As construction began on the new DFW Airport in 1969, all of the existing airlines signed agreements to move their flights to the new airport when it opened. Due to legal proceedings trying to prevent its formation, Southwest wasn’t operating at the time and could not sign the agreement. Southwest began service on June 18, 1971 as an intrastate carrier with flights between Dallas and Houston and San Antonio using gates acquired from Delta on the North Concourse. The new and struggling low cost carrier felt its survival hinged on being able to serve the Houston and San Antonio markets from Love Field, and it fought to stay at Love. Years of legal battles culminated on January 28, 1977 when the Fifth Circuit Court of Appeals upheld an injunction by U.S. District Court Judge William Taylor that allowed Southwest to remain at Love. The Supreme Court refused to override the ruling.
After the other carriers moved to DFW in 1974, the City of Dallas opened an ice rink inside the terminal lobby. Meanwhile, on Super Bowl Sunday of that year, Southwest had moved its operation from the North Concourse to the old American Airlines concourse. In the period up to 1978, Southwest began service to almost every major Texas city from Dallas Love. 1978 saw the passage of the Airline Deregulation Act, which would bring price and route competition to the skies over America, and deregulation came about primarily due to the success of intrastate carriers like Southwest.

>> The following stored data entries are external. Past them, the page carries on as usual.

Crystal	Space group	System	Theory	Remark	Result	measured
In5As4Sb	R3m	(11-20) surface, 4.4 Å film	GGA-PBEsol	-	mean distance to the closest neighbouring atom 2.612 Å; separation of the film's two opposite outermost atomic planes 3.197 Å; shortest nearest-neighbor distance 2.587 Å	-
Bi2Te3-type In2Te3	R-3m	-	PBE+D3(BJ)	-	mean density of states in a window of roughly ±0.2 eV centred on E_F 0.272 states/eV per atom	-
4H-SiC	P63mc	(10-10)-oriented surface, 5.4 Å slab, dangling bonds saturated with H	GGA-PBE	-	nucleus-to-nucleus film thickness excluding hydrogen atoms 4.434 Å; d_min (non-H atoms only) 1.882 Å	-
ScAl2InO6	Cm	-	MACE-MPA-0 (machine-learned potential)	-	cell volume per atom 11.4 Å³/atom	-
Y3Sc2InN6	P2/m	neutral Y vacancy defect (VY) (site 1 of 2), supercell of 24 atoms	DFT-LDA	doubtful	total magnetic moment per cell 0.429 μ_B; maximum site-projected spin moment 0.314 μ_B	-
BiSb3Se4Te2	Pm	-	PET-OMAD-S+D3(BJ) (machine-learned potential)	-	formation energy per atom -0.21 eV per atom	-
PbMgSeTe	R3m	(11-20) surface, 8.5 Å film	GGA-PBE	-	surface energy σ 0.24 J/m^2	-
LaRu2As2	I4/mmm	(100)-oriented surface, thickness t = 8.4 Å	GGA-PBEsol	-	mean density of states in a window of roughly ±0.2 eV centred on E_F 0.710 states/eV per atom	-
GaAs	P-3m1	-	r²SCAN	-	mean density of states in a window of roughly ±0.4 eV centred on E_F 0.435 states/eV per atom	-
NaAgClBr	R3m	(11-20)-oriented surface, thickness t = 8.3 Å	DFT-LDA	-	electron affinity (EA) 3.74 eV	-
RuNiSi4	-	(101)-cut slab, slab thickness ca. 13 Å, Miller indices {111} in the underlying cubic lattice, Ge substitution at the outermost Si positions	r²SCAN	-	work function 4.62 eV	-
Sb4Te5Se	Cm	(010) surface, 8.5 Å film	r²SCAN	-	ionization potential 4.99 eV	-
BaCuGaP2	I-4m2	(100) surface, 7.9 Å film	GGA-PBE	-	surface energy σ 0.54 J/m^2	-
LiBiO3	R-3c	(11-20)-oriented surface, thickness t = 5.4 Å	GGA-PBEsol	-	surface energy σ 1.04 J/m^2	-
CuPt-ordered Ga0.5Al0.5As	R3m	-	r²SCAN	-	unit cell dimension a 4.011 Å; c 19.65 Å	-
Ba2NbRuO6	Fm-3m	-	GGA-PBE	-	alloy formation enthalpy from the Pm-3m parent compounds BaNbO3 and BaRuO3 -121.4 meV/atom; Poisson's ratio (Voigt–Reuss–Hill average) 0.280; polycrystalline longitudinal elastic wave velocity v_l 6.338 km s⁻¹; shear sound speed (polycrystalline) 3.505 km s⁻¹; elastic-constant Debye temperature T_D 488.1 K	-
Ga6PNAs3Sb	Cm	-	GGA-PBE	-	mean P–neighbor distance (4 nearest neighbors) 2.448 Å; mean N–neighbor distance (4 nearest neighbors) 2.127 Å	-
ordered Ga0.5Al0.5N	-	(110)-cut slab, slab thickness ca. 8 Å, Miller indices {100} in the underlying cubic lattice, Y substitution at the outermost Al positions	GGA-PBEsol	doubtful	mean density of states in a window of roughly ±0.2 eV centred on E_F 0.066 states/eV per atom	-
Cd2Zn2Se3S	Fmm2	-	Stillinger-Weber (force field)	-	cell volume per atom 24.4 Å³/atom	-
AlN	P-6m2	-	r²SCAN+rVV10	-	largest normal-mode wavenumber at the simulation cell's Brillouin-zone center 906.3 cm-1	-
YIn3	-	(111)-cut slab, ~11 Å thick	GGA-PBE	-	work function 3.94 eV	-
CaI2	P-3m1	-	PBE+D3(BJ)	-	largest normal-mode wavenumber at the simulation cell's Brillouin-zone center 215.4 cm-1	-
SrCaMg2O8	P-1	-	SevenNet-0 (machine-learned potential)	-	cell volume per atom 11.8 Å³/atom	-
ordered In0.5Ga0.5Se	R3m	2D sheet, 4-layer	PBE+D3(BJ)	doubtful	ionization potential 5.59 eV	-
Li2RhGa	F-43m	(110)-oriented surface, thickness t = 8.4 Å	DFT-LDA	doubtful: it includes the strain energy of another functional's geometry	surface energy σ 1.28 J/m^2	-
hcp La	P63/mmc	(10-10)-oriented surface, thickness t = 9.5 Å	revPBE+D3(BJ)	doubtful: it includes the strain energy of another functional's geometry	surface energy σ 1.15 J/m^2	-
LaRuSi	P4/nmm	Cu on the Ru site (CuRu), 1-in-8 replacement	GGA-PBEsol	-	unit cell dimension a 4.165 Å; c 7.105 Å; ⟨d⟩ from the doped site to its 4 NNs 2.460 Å; change in average atomic volume -1.007 %	-
Cd2HgS2Se	Cm	-	HSE06@PBE	-	calculated band gap 1.15 eV	-
In3Ga2PAs4	R3m	(11-20)-oriented surface, thickness t = 4.2 Å	GGA-PBE	-	electron affinity (EA) 3.65 eV	-
MoSeTe	P-3m1	2D sheet, 5-layer	PBE+D3(BJ)	doubtful	ionization potential 4.10 eV	-
Ga3Te2Se	Cm	sheet, 2 layers	HSE06@PBE	-	calculated band gap 1.78 eV	Ga3Te2Se (alloy, C2/m): band gap 1.78 eV (nanostructure, room-temperature photoluminescence)
Ni2O3	R-3c	-	DFT-LDA	-	Fermi-level density of states 0.813 states/eV per atom; maximum site-projected spin moment 0.000 μ_B	-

Calculated properties

DFT-r2SCAN predicts that La3Au4Ge4 in C2/m has a formation enthalpy of -0.83 eV/atom. r²SCAN+rVV10 predicts that LaYSe2 in R-3m has a R at λ = 450 nm of 17 %, a R at λ = 550 nm of 39 %, a R at λ = 633 nm of 53 % and a R at λ = 650 nm of 57 %. r²SCAN shifted to the HSE06 gap predicts that Ac(CN2)Br in P21/m has a lowest photon energy with direct absorption coefficient α_dir ≥ 1 μm⁻¹ of 5.26 eV, a computed energy difference ΔE (absorption onset minus band gap) of 0.32 eV, a lowest photon energy with direct absorption coefficient α_dir ≥ 10 μm⁻¹ of 5.44 eV, a direct absorption coefficient at 589 nm of 0.00 per μm and a theoretical maximum power conversion efficiency of a 0.5 μm thick solar cell from direct absorption of 0.0 %. r²SCAN+rVV10 gives Rb2YScTe4 in P2/m a mh* along a of 0.35 m_0, a b-axis hole mass mh,b of 0.35 m_0 and a hole effective mass perpendicular to the ab plane of 2.7 m_0. DFT-HSE06 predicts that Ca2YSbO6 in R-3 has a computed bandgap energy of 5.80 eV. DFT-r2SCAN predicts that GdRh3 in P63/mmc has a Gd 5d partial density of states at the Fermi level per eV per Gd atom of 0.30, a Gd 4f partial density of states at the Fermi level per eV per Gd atom of 0.022 and a Rh 4d partial density of states at the Fermi level per eV per Rh atom of 0.89. DFT-r2SCAN gives Ag2ZrF7 in C2/c an Ag local moment of 0.32 μ_B. r²SCAN shifted to the HSE06 gap gives BaPoTeO6 in P312 a lowest photon energy with direct absorption coefficient α_dir ≥ 1 μm⁻¹ of 4.42 eV, a computed energy difference ΔE (absorption onset minus band gap) of 0.41 eV, a lowest photon energy with direct absorption coefficient α_dir ≥ 10 μm⁻¹ of 4.52 eV, a direct absorption coefficient at 589 nm of 0.00 per μm and a theoretical maximum power conversion efficiency of a 0.5 μm thick solar cell from direct absorption of 0.0 %. DFT-r2SCAN predicts that Ti2FeCoIr2In2 in P-4m2 has an occupation n_3d per Ti atom of 2.8, an occupied Ti 3d band center relative to the Fermi level of -2.19 eV, an occupation n_3d per Fe atom of 6.8, an occupied Fe 3d band center relative to the Fermi level of -2.21 eV, an occupation n_3d per Co atom of 7.8 and an occupied Co 3d band center relative to the Fermi level of -2.12 eV. DFT-r2SCAN gives V3MoMn2 in P4/mmm a K0 of 125 GPa. r²SCAN+rVV10 shifted to the HSE06 gap gives C6H9FO4 in P212121 a refractive index along the a axis at 589 nm of 1.57, an index of refraction along b at a wavelength of 589 nm of 1.59 and a refractive index at 589 nm for light polarized along c of 1.54. DFT-r2SCAN predicts that TaCo2B2 in Cmc21 has a plasma frequency ωp of 2.61 eV, a vF,rms of 1.90 ×10⁵ m/s, an electrical resistivity times electron MFP of 14.8 ×10⁻¹⁶ Ω m², a smallest intraband plasma frequency of 2.42 eV, a highest plasma frequency ωp in any direction of 2.71 eV and a ρ0λ along the best axis of 13.8 ×10⁻¹⁶ Ω m². r²SCAN+rVV10 gives C20H14N4O4 in P-1 an average volume per atom of 9.8 Å³ per atom. Measurements on C20H14N4O4 (P-1) find a volume of 10.17 Å³/atom (173 K, diffraction). DFT-r2SCAN predicts that the 99Ru Mössbauer spectrum of Ru6CuP4 in P-6m2 has a ⟨δ⟩ relative to Ru metal of -0.44 mm/s. DFT-r2SCAN gives Ba2Pd5Pt5 in Pmmm a mean Bader atomic volume of barium of 22.6 Å3, a mean Bader atomic volume of palladium of 16.9 Å3 and a mean Bader atomic volume of platinum of 20.2 Å3. r²SCAN+rVV10 predicts that Ba3PdAs2 in Pnma has a computed bandgap energy of 0.43 eV. r²SCAN+rVV10 gives Ra2ZnSb2 in Ibam an occupation n_3d per Zn atom of 10, an occupied Zn 3d band center relative to the valence band maximum of -7.12 eV, an occupation n_5s per Sb atom of 1.8, an occupied Sb 5s band center relative to the valence band maximum of -8.44 eV, an occupation n_5p per Sb atom of 4.8 and an occupied Sb 5p band center relative to the valence band maximum of -1.49 eV. DFT-r2SCAN predicts that polydymite (trinickel tetrasulfide) has a Ni 3d partial density of states at the Fermi level per eV per Ni atom of 0.45 and a S 3p partial density of states at the Fermi level per eV per S atom of 0.33. DFT-r2SCAN gives Sr2PtCu3Ge4 in P-4m2 a Re εr at 633 nm wavelength of -10 and an imaginary part of the relative permittivity at 633 nm of 9.8. DFT-r2SCAN gives GaHfF5 in C2/c a me* (DOS) of 5.4 m_0, an effective density of states for electrons at T = 300 K of 3.2e+20 cm⁻³, an energy difference between the first and second conduction bands of 0.03 eV, a valence-band hole effective mass of 1.9 m_0, a mh* (DOS) of 2.6 m_0 and a Nv at 300 K of 1.1e+20 cm⁻³. r²SCAN+rVV10 shifted to the HSE06 gap predicts that CaAg2(CO3)2 in P-3 has a n⊥c (λ = 589 nm) of 1.81 and a refractive index at 589 nm for light polarized along c of 1.68. DFT-r2SCAN gives Hf2Ru3Ga in P4/mmm a ρλ along the worst axis of 15.1 ×10⁻¹⁶ Ω m². DFT-r2SCAN predicts that K3TmSb2O6 in P-3m1 has a magnitude of the O quadrupole coupling constant of 4.73 MHz and a highest O NQR frequency of 1.41 MHz. DFT-r2SCAN gives UPuNiPt in F-43m a density of states at the Fermi energy of 0.89 per eV per atom.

The new legislation also gave Southwest the chance to serve cities beyond Texas, and in 1979, the carrier was awarded the Dallas/New Orleans route, its first outside of Texas. Alarmed that interstate service from Love Field would harm the DFW Airport, House Speaker Jim Wright introduces legislation that would restrict interstate service from Love. The final version of this legislation prohibited service between Love Field and any point outside of Texas and the four states surrounding Texas: Arkansas, Louisiana, New Mexico, and Oklahoma. The 1997 Shelby Amendment added Kansas, Alabama, and Mississippi to the Love Field Service Area, and Missouri was added in 2005.
Other carriers, including Braniff, Texas International, American, Continental, Delta, and Legend served Love Field at various times over the three-plus decades after the opening of DFW Airport, and some continue their Love Field flights. During that time span, the terminal would change and adapt also. The original red façade of the Terminal would be replaced with the current metallic look, a new air traffic control tower would be opened, and a new multi-story parking garage would be constructed. To meet the needs of a post-9/11 world, the security checkpoints were enlarged.
In recognition of the maturity of the DFW Airport, the Wright Reform Act of 2006 became law in October of that year. This compromise legislation came about with the agreement of the Cities of Dallas and Fort Worth, the DFW Airport Board, American Airlines, and Southwest Airlines. The new legislation allowed through ticketing and one-stop, direct through flights to points beyond the Love Field Service Area to begin immediately, and in 2014, all domestic flight restrictions of the Wright Amendment will be repealed. This legislation also caps the number of gates available to airlines. The Love Field Modernization Program comes out of that agreement.